Who pays

The newsletter publishing platform Substack has a Nazi problem: specifically, it publishes, promotes and makes money from actual Nazi newsletters as well as the more media-trained faces of far right propaganda. As ever, trans people have been trying raise the alarm about the platform for years: it’s where some of the most vicious, abusive and hateful anti-trans bigotry is published, with Substack taking a hefty cut of all of it. In some cases, bigots’ Substacks are the primary source of their income, generating large sums from which Substack takes a 10% cut.

As a high profile critic of the platform’s support for the world’s worst people, Jude Doyle’s writing attracted a response from the firm’s CEO – and the offer of a lucrative publishing deal if he were to stop pointing out the genuine harm Substack helps pay for. Doyle said no, telling the CEO:

If you have money to invest in me, then you have money to create and enforce a content moderation policy, stating that you do not host or fund content that promotes hate speech and/or targets marginalized groups.

But Substack has no interest in doing that. It’s making too much money from hatred.

Substack’s response to accurate and measured criticism – effectively, “we don’t like Nazis but we like their money so fuck you” – has led a lot of people to demand creators stop using the service. And while I understand why – I won’t pay for a Substack for the same reasons – I also understand why many creators are loath to leave.

The problem for many people who publish on Substack is a problem we’ve previously seen on other platforms, including Twitter. It’s enabled people to establish an audience and in some cases a career, and that means leaving could cause financial harm to people who abandon the platform. Even if other platforms were morally pure, and very few of them are, the people demanding moral purity from their newsletter creators are rarely the people who will be financially harmed by it.

In addition, many of the people being urged to quit are marginalised people – the very people who can least afford the financial hit.

I’ve experienced this myself. I quit writing for a particular publisher over its support for bigots, a decision that cost me about £1,000 in lost commissions a year. I left another media organisation for similar reasons, passing up something close to £4,000 a year. I’ve turned down work from other outlets because I don’t share their values. And I don’t have an active presence on Twitter any more, which has damaged my networking and no doubt cost me work too. And while I’m okay with those choices, it hasn’t made a damn difference to any of those platforms because I’m completely insignificant to them.

Writing on her Substack, Cathrynne Valente explains it very well.

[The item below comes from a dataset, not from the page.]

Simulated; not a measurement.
{"series": "Scattering at the faces of RuSi (CsCl type), flat and bare", "what_changes": "the face", "about": "These values are gathered from the members' own records, and the series may have further members that aren't given here. A pair of members is compared in the methods that have both. The methods disagree on it if two put it in opposite orders, each by more than any stated margin, and it's otherwise too close to tell if one is within that margin. Signs are counted likewise. A percentage is null where the mean size is within the margin. Agreement between methods doesn't show that they're right.", "quantities": [{"quantity": "drift_lost", "methods_and_checks": ["Plane-wave PAW DFT in the DFT code gave the probabilities with which the face reflects each Bloch state at the Fermi level of a half-infinite crystal into each other one. Boltzmann's equation then gave what that costs a current along the face, with the crystal's own band velocities and one mean free path for all states. Nothing is fitted. Each face is flat, and was relaxed in r²SCAN in its smallest repeat. All methods share those structures. Faces and their endings were chosen by their geometry, and not by their energies. drift_lost is 0 for a face that keeps every electron's velocity along it, and 1 for a diffuse one, and it passes 1 where electrons are turned back. One minus it is the specularity that gives a thick film the same resistivity under Fuchs' boundary condition on this crystal's own Fermi surface. That isn't the one that the free-electron formula would fit, nor the share that keeps its wavevector. The added resistivity times the thickness is for one such face on a film that is much thicker than the mean free path, and doesn't depend on that path. Both are means over the current's directions in the face, unless one is named. A point defect's cross-section is the rise in drift_lost over the flat bare face's, times the area for each defect. The atoms are frozen. Left out are roughness on scales beyond the cell, any conduction by surface states or by a covering layer itself, collisions while an electron lingers at the face, and a thin film's own quantised bands. This method missed its lab check. The main method differed from 14 measured rises in resistivity of thin single-crystal films, of 6 elemental metals, by a factor of 1.8 on average (all too low), with a guessed roughness or cover and the other face diffuse. In the one magnet it was over fourfold too low. It differed from 12 measured effects of covering or roughening a face by a factor of 2.0 on average, and on differences between one metal's covers did hardly better than predicting none. Nearly all of those measurements are from one laboratory. No compound has a firm check. Earlier calculations of scattering at faces missed too. For adsorbates in eight small cells, a cutoff of 570 eV, a thicker slab and a denser self-consistent mesh each moved drift_lost by at most 1.5%, four times the summed k-points by at most 3% (but one bare face's by 7%), and a deeper and finer relaxation by at most 6%. Cells 1.5 times as wide moved it by at most 3% for four rough faces and by +13% for an oxidised one, and raised four lone adsorbates' cross-sections by 0 to 23%. A smearing of 0.2 eV can itself change a face's reflections. Narrowing it to 0.06 eV, with finer meshes, moved most flat bare faces' drift_lost at one energy by a few per cent or less, the meshes' noise included, but some by about 20%, and CoAl's two (100) faces, which lose very little, about two- and fourfold. On 16 faces with one adsorbed O, the main method's drift_lost at the Fermi level alone differed by a median 1.1%, and at most 6.3%, from its mean over energies at 300 K, which for all but one had a narrower smearing and finer meshes. Without the O, those faces' values differed by a median 1.0%, and at most 8.9%. The O's cross-sections differed by a median 2%, and at most by 2.5 Å², which was 42% of a small one. The only face under a layer that finished this test, CoAl(110) under SiO2, differed by 8.3%. Five more under SiO2, and one with O, didn't finish. A separate search tried 77 flat bare faces, each in its usual wide cell and in its steps' cell, for lower reconstructions with the same atoms. Its starts were six anneals at 800 K on a learned potential, and up to three faces that an adsorbate had moved far from itself, and DFT relaxed the lowest new ones. Each cell was also relaxed again with the program's own escape from saddle points, which the usual relaxations lack. Of those 154 cells, 7 fell by over 20 meV (0.003 to 0.04 J/m²) and stayed flat, and are now given in those forms. That made their drift_lost up to 2.3 times as large, so a lower form that is still missed could matter as much. Three forms that lie 0.003 to 0.01 J/m² under the given ones aren't flat, and so aren't used. Cu(110) lifted one of its eight top rows into a new layer, and on Al3Y(0001) and CuAl(001) two or three neighbouring Al atoms moved about 2 Å. Quantum wave packets, in tight-binding models fitted to DFT, were run on wide unrelaxed films 4 to 10 nm thick, with a lifetime of 15 fs. Their rise over the bulk's resistivity was the following multiple of this model's for the same finite film: 1.07 to 1.4 for rough Cu(111) and Cu(100), 1.4 to 1.6 for rough Rh(111), 1.6 to 2.4 for rough Mo(100), 0.8 to 0.9 for flat Cu(111), 1.2 to 1.3 for flat Rh(111), and 1.6 to 1.9 for flat Mo(100). On flat Cu(100) they gave a rise of 2 to 4%, where this model gives under 0.5%."], "members": [{"member": "B2-RuSi(100), ending in Ru", "r²SCAN": 0.163, "PBEsol": 0.155, "LAK": 0.18}, {"member": "B2-RuSi(100), ending in Si", "r²SCAN": 0.622, "PBEsol": 0.677, "LAK": 0.613}, {"member": "B2-RuSi(110)", "r²SCAN": 0.272, "PBEsol": 0.251, "LAK": 0.288}], "agreement": {"margin": 0.02, "all methods": {"on_each_member's_sign": {"agree": 3, "disagree": 0}, "on_each_pair's_order": {"agree": 3, "disagree": 0}}, "PBEsol against r²SCAN": {"on_each_member's_sign": {"agree": 3, "disagree": 0}, "on_each_pair's_order": {"agree": 3, "disagree": 0}, "mean_difference": 0.00867, "mean_absolute_difference_as_percent_of_the_mean_size": 7.9, "mean_absolute_difference_in_changes_between_members_as_percent_of_their_mean_size": 16.6}, "LAK against r²SCAN": {"on_each_member's_sign": {"agree": 3, "disagree": 0}, "on_each_pair's_order": {"agree": 3, "disagree": 0}, "mean_difference": 0.008, "mean_absolute_difference_as_percent_of_the_mean_size": 4.0, "mean_absolute_difference_in_changes_between_members_as_percent_of_their_mean_size": 5.7}}}, {"quantity": "one face's added resistivity times the film's thickness, in µΩ cm nm", "methods_and_checks": ["Plane-wave PAW DFT in the DFT code gave the probabilities with which the face reflects each Bloch state at the Fermi level of a half-infinite crystal into each other one. Boltzmann's equation then gave what that costs a current along the face, with the crystal's own band velocities and one mean free path for all states. Nothing is fitted. Each face is flat, and was relaxed in r²SCAN in its smallest repeat. All methods share those structures. Faces and their endings were chosen by their geometry, and not by their energies. drift_lost is 0 for a face that keeps every electron's velocity along it, and 1 for a diffuse one, and it passes 1 where electrons are turned back. One minus it is the specularity that gives a thick film the same resistivity under Fuchs' boundary condition on this crystal's own Fermi surface. That isn't the one that the free-electron formula would fit, nor the share that keeps its wavevector. The added resistivity times the thickness is for one such face on a film that is much thicker than the mean free path, and doesn't depend on that path. Both are means over the current's directions in the face, unless one is named. A point defect's cross-section is the rise in drift_lost over the flat bare face's, times the area for each defect. The atoms are frozen. Left out are roughness on scales beyond the cell, any conduction by surface states or by a covering layer itself, collisions while an electron lingers at the face, and a thin film's own quantised bands. This method missed its lab check. The main method differed from 14 measured rises in resistivity of thin single-crystal films, of 6 elemental metals, by a factor of 1.8 on average (all too low), with a guessed roughness or cover and the other face diffuse. In the one magnet it was over fourfold too low. It differed from 12 measured effects of covering or roughening a face by a factor of 2.0 on average, and on differences between one metal's covers did hardly better than predicting none. Nearly all of those measurements are from one laboratory. No compound has a firm check. Earlier calculations of scattering at faces missed too. For adsorbates in eight small cells, a cutoff of 570 eV, a thicker slab and a denser self-consistent mesh each moved drift_lost by at most 1.5%, four times the summed k-points by at most 3% (but one bare face's by 7%), and a deeper and finer relaxation by at most 6%. Cells 1.5 times as wide moved it by at most 3% for four rough faces and by +13% for an oxidised one, and raised four lone adsorbates' cross-sections by 0 to 23%. A smearing of 0.2 eV can itself change a face's reflections. Narrowing it to 0.06 eV, with finer meshes, moved most flat bare faces' drift_lost at one energy by a few per cent or less, the meshes' noise included, but some by about 20%, and CoAl's two (100) faces, which lose very little, about two- and fourfold. On 16 faces with one adsorbed O, the main method's drift_lost at the Fermi level alone differed by a median 1.1%, and at most 6.3%, from its mean over energies at 300 K, which for all but one had a narrower smearing and finer meshes. Without the O, those faces' values differed by a median 1.0%, and at most 8.9%. The O's cross-sections differed by a median 2%, and at most by 2.5 Å², which was 42% of a small one. The only face under a layer that finished this test, CoAl(110) under SiO2, differed by 8.3%. Five more under SiO2, and one with O, didn't finish. A separate search tried 77 flat bare faces, each in its usual wide cell and in its steps' cell, for lower reconstructions with the same atoms. Its starts were six anneals at 800 K on a learned potential, and up to three faces that an adsorbate had moved far from itself, and DFT relaxed the lowest new ones. Each cell was also relaxed again with the program's own escape from saddle points, which the usual relaxations lack. Of those 154 cells, 7 fell by over 20 meV (0.003 to 0.04 J/m²) and stayed flat, and are now given in those forms. That made their drift_lost up to 2.3 times as large, so a lower form that is still missed could matter as much. Three forms that lie 0.003 to 0.01 J/m² under the given ones aren't flat, and so aren't used. Cu(110) lifted one of its eight top rows into a new layer, and on Al3Y(0001) and CuAl(001) two or three neighbouring Al atoms moved about 2 Å. Quantum wave packets, in tight-binding models fitted to DFT, were run on wide unrelaxed films 4 to 10 nm thick, with a lifetime of 15 fs. Their rise over the bulk's resistivity was the following multiple of this model's for the same finite film: 1.07 to 1.4 for rough Cu(111) and Cu(100), 1.4 to 1.6 for rough Rh(111), 1.6 to 2.4 for rough Mo(100), 0.8 to 0.9 for flat Cu(111), 1.2 to 1.3 for flat Rh(111), and 1.6 to 1.9 for flat Mo(100). On flat Cu(100) they gave a rise of 2 to 4%, where this model gives under 0.5%."], "members": [{"member": "B2-RuSi(100), ending in Ru", "r²SCAN": 5.4, "PBEsol": 4.86, "LAK": 5.83}, {"member": "B2-RuSi(100), ending in Si", "r²SCAN": 20.61, "PBEsol": 21.23, "LAK": 19.88}, {"member": "B2-RuSi(110)", "r²SCAN": 8.92, "PBEsol": 7.79, "LAK": 9.29}], "agreement": {"margin": 0.3, "all methods": {"on_each_member's_sign": {"agree": 3, "disagree": 0}, "on_each_pair's_order": {"agree": 3, "disagree": 0}}, "PBEsol against r²SCAN": {"on_each_member's_sign": {"agree": 3, "disagree": 0}, "on_each_pair's_order": {"agree": 3, "disagree": 0}, "mean_difference": -0.35, "mean_absolute_difference_as_percent_of_the_mean_size": 6.6, "mean_absolute_difference_in_changes_between_members_as_percent_of_their_mean_size": 11.5}, "LAK against r²SCAN": {"on_each_member's_sign": {"agree": 3, "disagree": 0}, "on_each_pair's_order": {"agree": 3, "disagree": 0}, "mean_difference": 0.0233, "mean_absolute_difference_as_percent_of_the_mean_size": 4.4, "mean_absolute_difference_in_changes_between_members_as_percent_of_their_mean_size": 7.6}}}]}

It is exhausting just trying to exist with any level of moral consistency online nowadays. And the people who keep being handed the keys to several kingdoms don’t ever bother to worry about it. They just let us tear ourselves apart trying to do the right thing while they feast. It’s all a game to them. It’s not remotely a game to us. So there’s no equivalence.

Take social media for example. If you leave Twitter for a smaller social network, abandoning the network you may have spent more than a decade building, where do you go? Threads? Its current moderation is just as bad as Twitter’s, enabling nazis and transphobes to abuse people without consequence. Bluesky? It doesn’t have a Nazi problem purely because it’s too small so far, and it’s very clear that the platform creators aren’t very interested in protecting their users from bad actors. And so on.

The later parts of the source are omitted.